** PROBLEM STATEMENT **
Below are records; reproduce exactly the lines from the one that has "O 6.287 6.925 0.465" through the one that has "O 9.301 11.927 7.479", ends included, and nothing more.
===== RECORDED DATA
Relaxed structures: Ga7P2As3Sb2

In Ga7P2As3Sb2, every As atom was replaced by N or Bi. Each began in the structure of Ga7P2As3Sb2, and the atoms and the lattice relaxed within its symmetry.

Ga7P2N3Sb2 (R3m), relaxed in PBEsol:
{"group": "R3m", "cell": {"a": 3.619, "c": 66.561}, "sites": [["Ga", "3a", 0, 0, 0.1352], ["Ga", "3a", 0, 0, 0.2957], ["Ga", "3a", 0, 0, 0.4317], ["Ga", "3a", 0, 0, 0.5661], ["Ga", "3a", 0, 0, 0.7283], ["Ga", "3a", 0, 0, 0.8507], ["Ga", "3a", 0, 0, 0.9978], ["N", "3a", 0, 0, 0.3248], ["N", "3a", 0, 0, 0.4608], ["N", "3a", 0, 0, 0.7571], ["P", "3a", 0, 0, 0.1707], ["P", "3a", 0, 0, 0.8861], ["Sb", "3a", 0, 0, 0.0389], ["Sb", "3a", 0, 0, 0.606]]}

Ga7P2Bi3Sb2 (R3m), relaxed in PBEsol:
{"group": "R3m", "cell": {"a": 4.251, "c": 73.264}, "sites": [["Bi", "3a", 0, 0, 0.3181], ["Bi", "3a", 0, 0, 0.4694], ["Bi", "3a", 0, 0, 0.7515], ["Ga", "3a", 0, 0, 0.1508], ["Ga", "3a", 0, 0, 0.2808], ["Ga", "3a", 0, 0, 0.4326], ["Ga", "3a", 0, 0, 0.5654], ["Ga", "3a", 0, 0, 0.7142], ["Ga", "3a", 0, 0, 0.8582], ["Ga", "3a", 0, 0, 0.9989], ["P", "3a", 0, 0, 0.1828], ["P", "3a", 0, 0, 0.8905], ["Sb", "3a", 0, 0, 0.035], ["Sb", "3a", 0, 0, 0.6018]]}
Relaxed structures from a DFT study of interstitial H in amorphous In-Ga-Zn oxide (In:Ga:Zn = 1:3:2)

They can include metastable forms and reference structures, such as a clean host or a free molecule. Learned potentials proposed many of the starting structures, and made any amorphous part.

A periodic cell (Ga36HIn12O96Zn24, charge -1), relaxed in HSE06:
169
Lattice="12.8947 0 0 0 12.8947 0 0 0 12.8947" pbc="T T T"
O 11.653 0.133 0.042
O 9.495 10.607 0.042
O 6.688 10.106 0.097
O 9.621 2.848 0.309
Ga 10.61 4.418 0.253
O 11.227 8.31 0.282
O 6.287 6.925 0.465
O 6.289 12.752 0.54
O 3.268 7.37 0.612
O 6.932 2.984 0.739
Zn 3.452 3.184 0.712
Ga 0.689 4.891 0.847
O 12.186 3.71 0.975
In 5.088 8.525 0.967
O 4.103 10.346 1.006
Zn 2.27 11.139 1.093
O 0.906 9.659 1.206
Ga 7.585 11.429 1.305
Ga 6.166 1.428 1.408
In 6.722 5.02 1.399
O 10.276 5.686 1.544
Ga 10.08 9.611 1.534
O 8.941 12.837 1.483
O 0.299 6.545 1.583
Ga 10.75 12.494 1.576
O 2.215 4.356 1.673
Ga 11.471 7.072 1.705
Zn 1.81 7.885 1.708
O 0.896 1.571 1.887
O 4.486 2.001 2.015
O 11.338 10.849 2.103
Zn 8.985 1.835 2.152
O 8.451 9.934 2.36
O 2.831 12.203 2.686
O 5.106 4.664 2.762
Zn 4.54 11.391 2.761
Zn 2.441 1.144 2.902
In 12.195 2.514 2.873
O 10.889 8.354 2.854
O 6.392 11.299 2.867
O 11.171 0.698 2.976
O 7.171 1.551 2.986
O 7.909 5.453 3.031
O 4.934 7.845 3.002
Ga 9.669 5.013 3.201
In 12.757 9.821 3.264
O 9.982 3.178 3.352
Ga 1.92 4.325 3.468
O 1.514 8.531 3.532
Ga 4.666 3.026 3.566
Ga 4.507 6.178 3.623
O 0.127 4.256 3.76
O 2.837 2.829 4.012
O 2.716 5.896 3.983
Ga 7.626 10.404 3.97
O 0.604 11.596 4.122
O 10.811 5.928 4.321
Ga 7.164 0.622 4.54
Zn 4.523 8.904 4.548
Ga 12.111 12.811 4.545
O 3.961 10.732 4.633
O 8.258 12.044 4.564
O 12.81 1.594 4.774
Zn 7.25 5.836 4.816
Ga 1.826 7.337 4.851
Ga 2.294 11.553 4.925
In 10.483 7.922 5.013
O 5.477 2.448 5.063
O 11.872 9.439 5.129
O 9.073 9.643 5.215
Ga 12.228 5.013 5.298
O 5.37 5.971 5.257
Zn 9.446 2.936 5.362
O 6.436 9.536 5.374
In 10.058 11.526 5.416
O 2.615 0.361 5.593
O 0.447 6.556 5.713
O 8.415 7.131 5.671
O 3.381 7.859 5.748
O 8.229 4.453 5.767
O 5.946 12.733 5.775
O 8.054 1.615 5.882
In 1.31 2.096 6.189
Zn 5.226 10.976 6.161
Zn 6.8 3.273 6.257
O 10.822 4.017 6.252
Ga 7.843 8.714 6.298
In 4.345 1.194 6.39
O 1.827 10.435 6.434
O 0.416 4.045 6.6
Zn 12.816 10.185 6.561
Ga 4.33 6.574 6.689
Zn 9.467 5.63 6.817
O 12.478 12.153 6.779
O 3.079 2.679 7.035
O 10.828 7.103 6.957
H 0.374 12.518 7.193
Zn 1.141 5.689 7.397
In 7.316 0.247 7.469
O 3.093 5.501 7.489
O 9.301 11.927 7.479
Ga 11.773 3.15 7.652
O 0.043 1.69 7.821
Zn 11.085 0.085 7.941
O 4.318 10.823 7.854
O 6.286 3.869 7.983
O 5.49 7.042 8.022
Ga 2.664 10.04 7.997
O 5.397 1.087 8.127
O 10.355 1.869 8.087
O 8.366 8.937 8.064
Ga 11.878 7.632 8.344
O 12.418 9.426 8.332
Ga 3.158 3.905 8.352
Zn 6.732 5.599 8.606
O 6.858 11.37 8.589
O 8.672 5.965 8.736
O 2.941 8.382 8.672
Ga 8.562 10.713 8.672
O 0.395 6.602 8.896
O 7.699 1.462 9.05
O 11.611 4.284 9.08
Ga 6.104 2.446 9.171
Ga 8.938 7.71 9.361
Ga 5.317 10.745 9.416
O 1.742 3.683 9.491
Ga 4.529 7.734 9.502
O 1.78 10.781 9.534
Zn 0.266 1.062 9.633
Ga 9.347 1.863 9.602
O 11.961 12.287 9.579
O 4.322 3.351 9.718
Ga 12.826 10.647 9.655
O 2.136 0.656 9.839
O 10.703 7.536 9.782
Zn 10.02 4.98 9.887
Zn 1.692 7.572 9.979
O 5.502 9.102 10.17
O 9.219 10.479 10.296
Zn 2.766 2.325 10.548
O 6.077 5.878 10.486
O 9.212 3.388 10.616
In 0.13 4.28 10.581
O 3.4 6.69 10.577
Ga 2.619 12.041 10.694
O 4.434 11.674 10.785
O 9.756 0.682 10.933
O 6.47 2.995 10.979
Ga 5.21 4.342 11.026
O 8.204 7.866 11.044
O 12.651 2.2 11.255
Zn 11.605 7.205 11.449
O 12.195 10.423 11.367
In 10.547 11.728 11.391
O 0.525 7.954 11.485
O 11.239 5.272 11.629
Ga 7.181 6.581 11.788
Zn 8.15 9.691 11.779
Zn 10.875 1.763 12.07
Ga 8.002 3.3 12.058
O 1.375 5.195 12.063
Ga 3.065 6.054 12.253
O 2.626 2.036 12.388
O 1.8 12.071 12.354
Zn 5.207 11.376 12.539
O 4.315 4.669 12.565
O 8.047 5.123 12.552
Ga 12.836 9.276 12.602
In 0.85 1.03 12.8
==========
** EXERCISE ANSWER **
O 6.287 6.925 0.465
O 6.289 12.752 0.54
O 3.268 7.37 0.612
O 6.932 2.984 0.739
Zn 3.452 3.184 0.712
Ga 0.689 4.891 0.847
O 12.186 3.71 0.975
In 5.088 8.525 0.967
O 4.103 10.346 1.006
Zn 2.27 11.139 1.093
O 0.906 9.659 1.206
Ga 7.585 11.429 1.305
Ga 6.166 1.428 1.408
In 6.722 5.02 1.399
O 10.276 5.686 1.544
Ga 10.08 9.611 1.534
O 8.941 12.837 1.483
O 0.299 6.545 1.583
Ga 10.75 12.494 1.576
O 2.215 4.356 1.673
Ga 11.471 7.072 1.705
Zn 1.81 7.885 1.708
O 0.896 1.571 1.887
O 4.486 2.001 2.015
O 11.338 10.849 2.103
Zn 8.985 1.835 2.152
O 8.451 9.934 2.36
O 2.831 12.203 2.686
O 5.106 4.664 2.762
Zn 4.54 11.391 2.761
Zn 2.441 1.144 2.902
In 12.195 2.514 2.873
O 10.889 8.354 2.854
O 6.392 11.299 2.867
O 11.171 0.698 2.976
O 7.171 1.551 2.986
O 7.909 5.453 3.031
O 4.934 7.845 3.002
Ga 9.669 5.013 3.201
In 12.757 9.821 3.264
O 9.982 3.178 3.352
Ga 1.92 4.325 3.468
O 1.514 8.531 3.532
Ga 4.666 3.026 3.566
Ga 4.507 6.178 3.623
O 0.127 4.256 3.76
O 2.837 2.829 4.012
O 2.716 5.896 3.983
Ga 7.626 10.404 3.97
O 0.604 11.596 4.122
O 10.811 5.928 4.321
Ga 7.164 0.622 4.54
Zn 4.523 8.904 4.548
Ga 12.111 12.811 4.545
O 3.961 10.732 4.633
O 8.258 12.044 4.564
O 12.81 1.594 4.774
Zn 7.25 5.836 4.816
Ga 1.826 7.337 4.851
Ga 2.294 11.553 4.925
In 10.483 7.922 5.013
O 5.477 2.448 5.063
O 11.872 9.439 5.129
O 9.073 9.643 5.215
Ga 12.228 5.013 5.298
O 5.37 5.971 5.257
Zn 9.446 2.936 5.362
O 6.436 9.536 5.374
In 10.058 11.526 5.416
O 2.615 0.361 5.593
O 0.447 6.556 5.713
O 8.415 7.131 5.671
O 3.381 7.859 5.748
O 8.229 4.453 5.767
O 5.946 12.733 5.775
O 8.054 1.615 5.882
In 1.31 2.096 6.189
Zn 5.226 10.976 6.161
Zn 6.8 3.273 6.257
O 10.822 4.017 6.252
Ga 7.843 8.714 6.298
In 4.345 1.194 6.39
O 1.827 10.435 6.434
O 0.416 4.045 6.6
Zn 12.816 10.185 6.561
Ga 4.33 6.574 6.689
Zn 9.467 5.63 6.817
O 12.478 12.153 6.779
O 3.079 2.679 7.035
O 10.828 7.103 6.957
H 0.374 12.518 7.193
Zn 1.141 5.689 7.397
In 7.316 0.247 7.469
O 3.093 5.501 7.489
O 9.301 11.927 7.479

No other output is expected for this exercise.